Lorenzo Autieri and Patrick Meyer
Despite great variety of agriculture in Peloponnese, two types of fruit cultivation dominate the landscape: oranges in Argos and Lakonia, and olives in Ilia and Messina. Tied to altitude and soil quality, the areas of specific cultivation (olive, orange, wine, etc) are clearly delineated in the landscape.

The word agriculture shares root with Greek “agrios”, meaning “wild”. A degree of unruliness is still part of agricultural production in Greece and in Peloponnese, due to small field sizes and small-scale individual producers, who often operate without formal land title. Compared to elsewhere in Europe the size of agricultural properties in Greece is exceedingly small: 4.4 hectares in average, being even smaller in Peloponnese. In Switzerland, despite the mountainous terrain and the small land subdivision, the average land property is 17.4 hectares. EU policies and subsides have decisive impact in regulating agricultural production in Greece; however, despite the fact that the EU allocates 2.5 billion euros in annual subsidies for production in the so called “less favored areas” such as the small-scale production in Peloponnese, due to the poor state of local politics and administration, much investment is wasted.

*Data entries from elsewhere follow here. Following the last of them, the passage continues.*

Calculations on RuIrO4 (space group Cmmm) with HSE06 hybrid DFT yield a density of states within about 0.4 eV of the Fermi level of 0.285 states/eV per atom. With SevenNet-0 (machine-learned potential), we obtain for Cu2GeS2Se (space group Imm2) a volume of 19.9 Å³/atom.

SevenNet-0 (machine-learned potential) run on InN3ScY (space group I4mm) finished: volume = 13.2 Å³ per atom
Mn3Pd5 in P4/mmm by phonons alone in PBEsol, with the spins held in order, at 300 K => phonon-limited mean free path of electrons at 300 K 19.5 nm, phonon-limited resistivity at 300 K 10.99 μΩ cm
Mg2MnPd5 in Pbam by phonons alone in PBEsol, with the spins held in order, at 300 K => phonon-limited mean free path of electrons at 300 K 18.3 nm, phonon-limited resistivity at 300 K 10.36 μΩ cm
Fe8Al in I4/mmm, No. 139 by phonons alone in PBEsol, with the spins held in order, at 300 K => phonon-limited mean free path of electrons at 300 K 6.7 nm, phonon-limited resistivity at 300 K 19.50 μΩ cm
MgCoZn in Imma, No. 74 by phonons alone in PBEsol, with the spins held in order, at 300 K => phonon-limited mean free path of electrons at 300 K 5.6 nm, phonon-limited resistivity at 300 K 31.77 μΩ cm
Cr23C6-type Fe23B6 by phonons alone in PBEsol, with the spins held in order, at 300 K => phonon-limited mean free path of electrons at 300 K 2.6 nm, phonon-limited resistivity at 300 K 105.29 μΩ cm
Fe8Pt in I4/mmm, No. 139 by phonons alone in PBEsol, with the spins held in order, at 300 K => phonon-limited mean free path of electrons at 300 K 12.6 nm, phonon-limited resistivity at 300 K 9.11 μΩ cm
Mn7Pd9 in I4/mmm by phonons alone in PBEsol, with the spins held in order, at 300 K => phonon-limited mean free path of electrons at 300 K 33.3 nm, phonon-limited resistivity at 300 K 13.02 μΩ cm
Zr2Fe3Al in P63/mmc by phonons alone in PBEsol, with the spins held in order, at 300 K => phonon-limited mean free path of electrons at 300 K 2.7 nm, phonon-limited resistivity at 300 K 109.29 μΩ cm
Mn2Ni5Ge in Pbam, No. 55 by phonons alone in PBEsol, with the spins held in order, at 300 K => phonon-limited mean free path of electrons at 300 K 20.5 nm, phonon-limited resistivity at 300 K 11.09 μΩ cm
TaFePd6 in P4/mmm, No. 123 by phonons alone in PBEsol, with the spins held in order, at 300 K => phonon-limited mean free path of electrons at 300 K 20.7 nm, phonon-limited resistivity at 300 K 25.81 μΩ cm
Fe5Ge in P-3m1, No. 164 by phonons alone in PBEsol, with the spins held in order, at 300 K => phonon-limited mean free path of electrons at 300 K 7.7 nm, phonon-limited resistivity at 300 K 25.52 μΩ cm
Gd2Co2Al in Immm, No. 71 by phonons alone in PBEsol, with the spins held in order, at 300 K => phonon-limited mean free path of electrons at 300 K 3.0 nm, phonon-limited resistivity at 300 K 66.96 μΩ cm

Simulation summary

trigonal Al3P2Sb in P3m1 (constrained to the Ga3P2Sb lattice) was studied in PBE (remark: doubtful), where its ε_∞ (isotropic average) equals 9.613 and its directionally averaged long-wavelength refractive index equals 3.100.

Within PBE, zinc-blende aluminum antimonide (under uniaxial strain of -3% in the [111] direction, other dimensions fixed) (remark: doubtful) is found to have an ε_∞ (isotropic average) of 11.86. Experiment gives unstrained AlSb (cubic, F-43m) an electronic permittivity of 10.24.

Within rev-vdW-DF2, ScBN2 in Cm, no. 8 is found to have a formation energy of -1.24 eV/atom.
BaCrB3O7 in Cmme, no. 67 was studied in PBE+U, where its lattice constant a equals 8.294 Å, its lattice constant b equals 12.20 Å and its lattice constant c equals 4.664 Å.
Within rev-vdW-DF2, TaB in Fm-3m, no. 225 (at the lattice parameters of TaC) is found to have a density of states within about 0.2 eV of the Fermi level of 0.173 states/eV per atom and a mean Fermi velocity of 6.733 10⁵ m/s.
beta-SbO2 in C2/c was studied in DFT-PBEsol, where its lattice constant a equals 12.05 Å, its lattice constant b equals 4.874 Å, its lattice constant c equals 5.396 Å, its density equals 6.671 g/cm³, its mean distance to the nearest neighbour equals 2.008 Å and its β of the conventional cell equals 104.9 °. Measurements on it find a = 12.057, b = 4.835, c = 5.384 Å (single crystal, single-crystal X-ray diffraction, on the paper's own axes). Measurements on SbO2 (cervantite, Pna21) find a density of 6.64 g/cm³ (synthetic).
SrTiO3 in P4mm, no. 99 was studied in SevenNet-0+D3(BJ) (machine-learned potential), where its volume equals 12.0 Å³/atom. In the lab, SrTiO3 (Pm-3m) shows a volume of 11.91 Å³/atom (diffraction).
Within PBE+D3(BJ), gamma-InSe in R3m (+1% biaxial strain in the (0001) plane) (remark: without LO-TO splitting) is found to have a highest zone-center phonon of 218 cm-1. In experiments on unstrained InSe (gamma (layered), R3m), the highest zone-centre phonon is 227 cm⁻¹ (Raman).
Within GW (G0W0 from PBE), MgZn3O4 in Amm2 is found to have a calculated band gap of 2.80 eV. When Mg0.25Zn0.75O (alloy, wurtzite, P63mc) is measured, the band gap is 3.8 eV (film, 300 K, optical absorption).
Within DFT-r2SCAN, ordered Sr0.5Ca0.5Te in P4/mmm, no. 123 is found to have a density of 4.515 g/cm³, a mean distance to the nearest neighbour of 3.277 Å, a lattice constant a of 4.635 Å, a lattice constant c of 6.554 Å and a mean distance from the Te site to its 6 nearest neighbours of 3.277 Å.
La2ScTiO6 in P4/mmm (at 3 GPa) was studied in DFT-PBE, where its lattice constant a equals 5.645 Å, its lattice constant c equals 3.998 Å, its density equals 6.081 g/cm³, its mean distance to the nearest neighbour equals 2.139 Å, its shortest distance from O to its first shell of neighbours equals 1.949 Å and its longest distance from O to its first shell of neighbours equals 2.043 Å.
hexagonal CdTe in P6_3mc, no. 186 was studied in DFT (LDA), where its volume equals 33.1 Å³/atom. Measurements on CdTe (F-43m) find a volume of 34.01 Å³/atom (diffraction).
GdY2MoB7 in Cmcm, no. 63 was studied in PBE+U, where its largest spin moment on one atom equals 6.930 μB.
Within optB88-vdW, ordered Na0.5K0.5HS in Pccm, no. 49 is found to have a calculated smallest direct gap of 2.933 eV.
DFT results

Within ωB97M-V (Psi4, def2-TZVPD), the elimination of COF2 from (H3C)3Si-OCF3 is found to have a reaction barrier height ΔE‡ of 1.508 eV.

crystal & space group & system & method & remark & surface formation energy [J m⁻²] \\
\hline
Rb$_{4}$TiO$_{4}$ & No. 15 & (11-1) slab & r2SCAN & - & 0.38 \\
Gd2Ti2O7 & Fd-3m & (110) surface & r2SCAN & - & 1.24 \\
Ta$_{2}$ReAu$_{2}$ & No. 139 & (112) slab & r2SCAN+rVV10 & - & 2.30 \\
Sr$_{2}$La$_{2}$O$_{5}$ & No. 166 & (10-17) slab & r2SCAN+rVV10 & perhaps lowered by a distortion & 1.25 \\
YZrB4 & P6/mmm & (10-12) surface & r2SCAN & - & 2.37 \\
MgTaIrZn & F-43m & (210) surface & r2SCAN & may be polar & 2.11 \\
HfNi & Pnma & (101) surface, no spin & r2SCAN & - & 2.00 \\
MnSn2 & I4/mcm & (110) surface & r2SCAN & - & 0.68 \\
Hf$_{4}$ReOs$_{3}$ & No. 229 & (110) slab & r2SCAN+rVV10 & - & 3.25 \\
KNa11BiNb3O16 & Cm & (010) surface & r2SCAN & - & 0.92 \\
Ba24HgHf5O34(O2) & P1 & (10-1) surface & r2SCAN & perhaps lowered by a distortion & 0.69 \\
sulfur(IV) oxide & No. 41 & (100) slab & r2SCAN & - & 0.07 \\
Cu$_{2}$CdGe$_{3}$S$_{8}$ & No. 5 & (100) slab & r2SCAN & - & 0.33 \\
zinc titanium nitride & No. 115 & (100) slab & r2SCAN & may be polar & 2.33 \\
Mg$_{2}$CdS$_{3}$ & No. 164 & (10-11) slab & r2SCAN & - & 0.61 \\
K$_{2}$CuVSe$_{4}$ & No. 70 & (011) slab & r2SCAN+rVV10 & - & 0.26 \\
Pa$_{2}$C & No. 164 & (01-13) slab & r2SCAN & - & 1.30 \\
KSrCa$_{3}$Co$_{8}$GaGe$_{7}$ & No. 107 & (001) slab & r2SCAN+rVV10 & - & 0.25 \\
B2SO6 & Ibam & (010) surface & r2SCAN+rVV10 & - & 0.39 \\
(CO$_{2}$)(SO$_{2}$F$_{2}$) & No. 35 & (011) slab & r2SCAN+rVV10 & - & 0.13 \\
Nb$_{3}$N & No. 62 & (210) slab & r2SCAN & - & 2.40 \\
CsLiCdSe$_{2}$ & No. 119 & (001) slab & r2SCAN+rVV10 & - & 0.36 \\
Sr$_{2}$ScAlO$_{5}$ & No. 46 & (211) slab & r2SCAN & - & 1.34 \\
calcium monotelluride & No. 194 & (10-10) slab & r2SCAN+rVV10 & - & 0.66 \\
Simulation summary

crystal  symmetry  case  functional  ρ(300 K) [uOhm cm]
HfTa$_{3}$C$_{2}$As$_{2}$  P3m1  -  PBEsol  18.0
ZrCuAl  P-6m2  -  PBEsol  61.2
TaZrVN$_{3}$  P3  fixed TaNbVN$_{3}$ cell  PBEsol  36.6
HfTi$_{2}$B$_{6}$  P6/mmm  -  PBEsol  6.1
LiAu2Si  Fm-3m  -  PBEsol  19.2
YScPd$_{2}$  Fm$\bar{3}$m  -  PBEsol  13.6
ScZrTi2P2  I4mm  -  PBEsol  29.8
Zn$_{3}$Ge  Pm$\bar{3}$m  fixed Cu$_{3}$Ge cell  PBEsol  3.5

When B on Al's site next to C on N's site in wurtzite AlN (P63mc) (in its lowest form at each charge) is calculated with DFT-HSE06 (remark: it may have changed its form; not checked against measurements), the change in defect formation energy at -2% biaxial strain in the (001) plane for charge state 0 is -288 meV.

Calculated properties

Compound  Symmetry  Theory  Result  measured
hexagonal Mo3B2S9  P-62m  HSE06  calculated least direct gap 1.63 eV  -
monoclinic Cs3CuCoO5  C2/m  PBEsol  energy of formation -1.2 eV/atom  -
orthorhombic PdHg  Imma  r2SCAN  net moment 0.0 μB/atom  -
RbClO3  R3m  r2SCAN0  net moment 0.0 μB/atom  -
hexagonal caesium auride  P63/mmc  r2SCAN  density 6.84 g/cm³; energy above competing phases 52 meV/atom; cohesive energy 2.37 eV/atom; states at Fermi level 0.00 per eV per atom  CsAu (CsCl type, Pm-3m): density = 7.065 g/cm³
tetragonal CaIr4Zn2Ge2  I4/mmm  r2SCAN  density 12.57 g/cm³; energy above competing phases 38 meV/atom; cohesive energy 5.06 eV/atom; states at Fermi level 0.34 per eV per atom  -
tetragonal Li3Hg  P4122  r2SCAN  volume 18 Å³/atom  Li3Hg (Fm-3m): volume = 17.65 Å³/atom (diffraction)
EuAs2O4  Aea2  r2SCAN  energy of formation -1.9 eV/atom  -
BaMn5Sb4  I-4m2  r2SCAN+rVV10  volume 26 Å³/atom  -
tetragonal Li4BaCdTe4  I-4m2  PBEsol  density 4.80 g/cm³  -
MgCu4In  F-43m  r2SCAN  calculated band gap 0.0 eV  -
KZnSb  P63/mmc  optB86b-vdW  volume 31 Å³/atom  volume = 31.24 Å³/atom (diffraction)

The Alfeios River valley and the surrounding hilly slopes covered with olive trees have served as the frame in this project to examine the transformation of olive landscapes in Peloponnese. Due to its hilly topography, the area is designated as “less favored” for cultivation and receives EU subsidies.

Olives and olive oil are the most significant agricultural products in Greece, tightly connected to Greek cultural traditions, shaping both the Greek landscape and regional identities. The importance of olive farming is illustrated by the fact that municipal workers typically get time off every year for the olive harvest. Families in Greece, regardless whether “rural” or “urban“, continue to produce olive oil for themselves. Artisanship surrounding the olive industry stands now in sharp contrast to the industrialization of agriculture in many parts of Europe. The traditional olive farming ecosystems have high levels of biodiversity due to the still-limited use of pesticides. On the other hand, it appears that for small-scale olive producers in is becoming increasingly difficult to adequately promote traditional farming methods and benefit from them.

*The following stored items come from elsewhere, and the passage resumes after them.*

Simulation summary

rMS-RPBEl predicts that RhSb3Se6S2 (C2/m) (remark: doubtful: it includes the strain energy of another functional's geometry) has a ΔH_mix relative to RhSb3S8 (R-3m) and RhSb3Se8 (R-3m) of 1.686 meV/atom. DFT (r2SCAN) predicts that the (110) surface of Co2Pt2Cu (Imm2) (6.4 Å film) has a net magnetic moment μ of 0.95 μB per atom. DFT (r2SCAN) gives the (110) surface of Sr2Ca2In2N (I41/amd) (3.6 Å film) a work function φ of 2.31 eV. DFT (PBEsol) predicts that a neutral aluminum vacancy defect (site 3 of 3) in tetragonal Al6PAs5 (P-4m2) (48-atom cell) (remark: doubtful: the cell, or its vacuum, may be too small for this result) has a calculated widest gap in the density of states around EF of 0.804 eV. SevenNet-l3i5 (machine-learned potential) gives rhombohedral Hf3N2(10-11) (R-3c) (4.6 Å film) a surface energy σ of 1.41 J/m^2. DFT (r2SCAN) predicts that orthorhombic Al2CoY(001) (Cmcm) (14.0 Å film) has a mean distance to the closest neighbouring atom of 2.492 angstrom, a separation of the film's two opposite outermost atomic planes of 12.89 angstrom and a minimum nearest-neighbour distance of 2.357 angstrom. PBEsol+DMFT gives trigonal Ti2TaO6(11-20) (P-31m) (9.9 Å film) a largest persistent d-electron local moment in the paramagnet of 0.467 μ_B, a max. instantaneous d moment of 1.295 μ_B and a mass enhancement m*/m of 1.613. PET-OMat-S (machine-learned potential) gives monoclinic Zr7HfS4 (Cm) a B0 of 114 GPa.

DFT results

With HSE06 on r2SCAN geometries, we obtain for an O atom (bonded to 2 In and 2 Zn; 3.23 Å from the defect) at an O vacancy (charge 0; the missing O was bonded to 1 In, 2 Ga and 1 Zn; nearest metals Ga at 1.5 Å, Zn at 1.7 Å, Ga at 2.4 Å, In at 2.5 Å and In at 3.5 Å) in a-InGaZnO4 model prepared by cooling at 270 K/ps (remark: such values missed their lab check; a learned potential made the glass; the sign means little, as η is near 1) a ¹⁷O quadrupole coupling C_Q (eQV_zz/h) of -2.30 MHz.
Calculated properties

[PBEsol on HSE06 bands + SOC] zincblende BeS: electron mobility at 300 K (mean over directions) = 512.3 cm²/(V s), electron mobility at 300 K (in the strained plane, on average) = 512.3 cm²/(V s), electron mobility at 300 K (normal to the strained plane) = 512.3 cm²/(V s), hole mobility at 300 K (mean over directions) = 138.1 cm²/(V s), hole mobility at 300 K (in the strained plane, on average) = 138.1 cm²/(V s), hole mobility at 300 K (normal to the strained plane) = 138.1 cm²/(V s)
[DFT-PBEsol] Ti2As3S (P4mm): elastic constant C44 = 52.37 GPa, Drude plasma energy (mean over directions) = 3.827 eV, Drude plasma energy (in the basal plane) = 4.609 eV, Drude plasma energy (along c) = 1.208 eV, resistivity times mean free path, ρλ (mean over directions) = 22.27 10⁻¹⁶ Ω m², resistivity times mean free path, ρλ (in the basal plane) = 15.89 10⁻¹⁶ Ω m²
[DFT-HSE06] Rh2HfSc (Fm-3m): formation energy = -1.13 eV/atom
[PBEsol+D3] BiLi3S4 (I-42m): hole mass (harmonic mean over directions) = 0.614 m_e
[DFT-r2SCAN] AlPS2Te2 (P1) (remark: doubtful): hole mass (harmonic mean over directions) = 0.849 m_e
[TPSS] BN (F-43m): volume = 6.0 Å³/atom; vs observed: volume 5.91 Å³/atom (diffraction)
[PET-OMAD-S (machine-learned potential)] pyrite-type SiO2 (Pa-3): volume = 7.4 Å³/atom; vs observed: SiO2 (P3221): volume 12.57 Å³/atom (diffraction)
[DFT-PBEsol] Cu3Ag (P-6m2): lowest optical phonon at the zone centre (negative if imaginary) = 60.41 cm⁻¹, resistivity from phonons at 300 K (in the basal plane) = 2.896 μΩ cm, resistivity from phonons at 300 K (along c) = 2.866 μΩ cm, electron-phonon coupling constant λ = 0.189, electrons' mean free path at 300 K = 26.97 nm
[DFT-PBEsol] TiHfNS (R3m): elastic constant C13 = 136.9 GPa, elastic constant C33 = 362.2 GPa, elastic constant C44 = 141.8 GPa, Drude plasma energy (mean over directions) = 5.115 eV, Drude plasma energy (in the basal plane) = 4.975 eV, Drude plasma energy (along c) = 5.383 eV
[DFT-r2SCAN] MoPtNi2 (I-4m2): phonon-limited resistivity at 300 K = 23.2 μΩ cm
[DFT-PBEsol] RhNaSe2 (R-3m) (remark: doubtful): mean electronic relative permittivity = 14.98, long-wavelength refractive index (mean over directions) = 3.870
[WC] Ir3Mg (Imm2), biaxial ε∥ = -1.5%, (001) plane: density of states within about 0.2 eV of the Fermi level = 0.463 states/eV per atom, mean Fermi velocity = 5.629 10⁵ m/s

Complementing the family labor, in Greece and Peloponnese the small-scale producers in agriculture have developed economic relationships with migrant workers. In reclaiming abandoned fields and century-old farms, migrant farmers now help revive Greek countryside. Beside foreign work migration, a new type of urban-to rural migration has emerged: more and more young professionals abandon large cities to move to the countryside, in response to increasing urban unemployment and the financial crisis. In addition, the potential of agro-tourism hasn’t yet been fully explored. Traditionally, agriculture in Greece has been an autonomous field of labor and production; its new association with leisure and tourism may still appear incompatible with the popular understanding of the “countryside.”

Climate, topography and other natural conditions and hazards, property rights, traditions, national and international economic policies and migrations, are all powerful forces shaping the olive production landscape in Greece. In Peloponnese, the predominance of family farms and cooperative organization structures for olive oil processing and trade, emphasize the highly local character of olive agriculture.

The project aimed to describe transformation processes shaping the countryside of olive cultivation. Interested in the potentials of the small-scale, family-based production for the future of European countryside, the project envisions a new kind of “slow territory”, with new ways of living and working in the olive groves.